Monday, August 23, 2010

Dead Weeks, but Future Promises

Manchester in August. Nobody would write  a poem about it. It seems to be one of the wettest months, not only this year, but the last two or three. I'm hoping for an Indian summer. Having took a week off, I stayed in mostly, reading books, and recording music. These are the dead weeks of summer, and I look back a little on school days, or my long university holidays (youngsters: in those days they not only gave you a grant, but unemployment pay during the summer).  I wrote most of my music and stories during the summers, always something to do when you'd a pen or a typewriter or a 4-track to hand. So, not a bad time for it to rain, and for me to have some time to myself. If you can judge your state of mind by dreams then woke up this morning after dreaming I'd been to see an intimate Joni Mitchell concert in Albert Square, just her and her guitar and an audience of no more than twenty. I've woke up before now having dreamt a job interview in its entirety thinking "thank God, its over" only for it still to come, and in a particular piece of dream-engineering I learnt to drive, passed my test, etc. only to wake up as baffled by cars as when I went to bed. So a dream which finishes with a virtually private rendition of "Carey" and "Amelia" can be seen as some kind of psychic progress, I think. And if a week of solitude, poetry and music manifests itself in the wonder that is Mitchell's "Hejira" I should clearly do it more often.

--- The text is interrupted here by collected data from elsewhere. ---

By experiment, one obtains for Si a static permittivity of 11.98.
By experiment, one obtains for ZnSe (F-43m, zincblende) a static permittivity of 8.3.
By experiment, one obtains for PbTiO3 (298 K) a static permittivity of 210.
By experiment, one obtains for CdS (unclamped, along c) a static permittivity of 10.3.
By experiment, one obtains for BaTiO3 (ceramic, poled ceramic, clamped, along poling axis) a static permittivity of 1260.
Measurements on NiWO4 (at 5-500 kHz, along a, 298 K) yield a static permittivity of 17.4.
Measurements on Ba0.7Sr0.3TiO3 (film, sol-gel film, 148 nm thick) yield a static permittivity of 500.
By experiment, one obtains for Si (at THz frequencies, losses neglected) a static permittivity of 11.6.
By experiment, one obtains for Bi2Se3 (free-carrier (Drude) part separated, in the basal plane, 298 K) a static permittivity of 96.
By experiment, one obtains for KH2Al3(SiO4)3 (mica, at 1 MHz, 298 K) a static permittivity of 6.6.
Measurements on TiO2 yield a static permittivity of 110.
Measurements on KNO3 (at 0.2 MHz, 293 K) yield a static permittivity of 4.37.
Measurements on BeO (substrate material) yield a static permittivity of 6.7.
Measurements on Ba2NaNb5O15 (clamped, at 10 kHz, along a, 296 K) yield a static permittivity of 222.
By experiment, one obtains for Y2BaCu0.6Ni0.4O5 (ceramic, microwave frequency) a static permittivity of 9.7.
Measurements on SrTiO3 (undoped, approximate value) yield a static permittivity of 350.
Measurements on CaCO3 (aragonite, at 75 cm wavelength, along b) yield a static permittivity of 7.7.
By experiment, one obtains for Al2O3 (film, sputtered) a static permittivity of 8.4.
Measurements on SiO2 (quartz, at 30 MHz, 290 to 295 K) yield a static permittivity of 4.27.
Measurements on ZnSe (F-43m, zincblende) yield a static permittivity of 9.11.
Measurements on As2S3 (amorphous) yield a static permittivity of 7.4.
Measurements on Nd0.9Sr0.1Co0.45Ti0.55O3 (ceramic, microwave frequency) yield a static permittivity of 29.3.
Measurements on BaTiO3 (tetragonal, low field, 298 K) yield a static permittivity of 1400.
By experiment, one obtains for GaP (cubic -43m, unclamped (constant stress)) a static permittivity of 11.1.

But dead weeks won't last for long and come September everything will kick back in with vitality. First up, on Thursday 2nd September is Howard Jacobsen reading from "The Finkler Question" at the Anthony Burgess Foundation, just off Whitworth Street. My (and other people's) new favourite venue in town - I imagine it will be one not to be missed. A son of Manchester who seems to genuinely relish returning (as he did in fiction in "The Mighty Waltzer") it's certainly a new term event worth getting a new pencil case for.

For soon after, it's festival season. I'm reading from my new collection, alongside the estimable James Davies on Thursday 30th September at Pizza Express, as part of the Didsbury Arts Festival.  Not that we're the only poets or writers, reading that week. I'm sure I'll try and get to a few things, but particularly Nicholas Royle's "Nightjar Press" night, and a reading by Jon McAuliffe. You can download complete listings on the DAF website or find them on Facebook.

...then a couple of weeks to go before its Manchester Literature Festival, though my highlight would have to be the appearance of the wonderful American poet CK Williams at the Martin Harris Centre on 4th October. Anyone who loves poetry should make a beeline for this event. Williams, who I met, and saw read in Norwich two years ago, has a poetic sensibility that we rarely see on these shores. His collection of late middle age, "Repair" remains a particular favourite.The literature festival itself has the usual collection of the unusual - where literature  seems too staid a word for a diverse range of events, that, yes, are all somehow literary.  Its usually a horribly busy time of year for me, but I'm hoping that I'll get a few passes out.

So, a few random events for your diary, but heralding a fine literary autumn, rain or no rain.